I loved animals and the ocean. As I grew, my interests expanded but I continued
to be interested in the environment and ecology. My major in college was
environmental science. I thought that if people just had clear facts, we could
convince everyone to do the right thing, and protect the environment. Over time
realized that despite clear scientific evidence, humans often choose to prioritize
other things.
After college, I began working in environmental education,
thinking that education was the solution. If I could just get people to care
about the natural world the way I did, to see the wonderful diversity of life
the way I did, they would want to help protect it. I worked for almost a decade
in science and environmental education. I enjoyed being outside, making science
accessible to people, and sharing what I loved.

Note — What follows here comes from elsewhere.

PbSi4C4Sn (Imm2)

PbSi4C4Sn was derived from GeSi4C4Sn (Imm2; itself made from SiC by substitution) by replacing Ge by Pb.

We optimised the atoms and lattice with plane-wave PBE in VASP, keeping the symmetry. For comparison we relaxed it with the machine-learned potential MACE-MPA-0.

I ended up going to graduate school and becoming a geographer because
of what I noticed visiting schools all over northern California. What I saw was
the incredible disparities between schools and neighborhoods in terms of how
much science education children got and even how much opportunity they had to
play outside. Some neighborhoods were paved over and devoid of opportunities to
learn about living things.
When I started graduate school, I wanted to become landscape
architect and design enriching landscapes for children and youth. If I wasn’t a
geography professor, I would likely be a landscape architect today. If it wasn’t
for the financial crisis in 2008, which decimated jobs in landscape
architecture, I might have continued and gotten a job in a design firm or with
a planning office. Last summer I was sitting, sipping gin and tonics, with two of
my close friends, who are also geography professors, and we discovered that we
had all wanted to be landscape architects. So there you go, I'm secretly a frustrated landscape architect.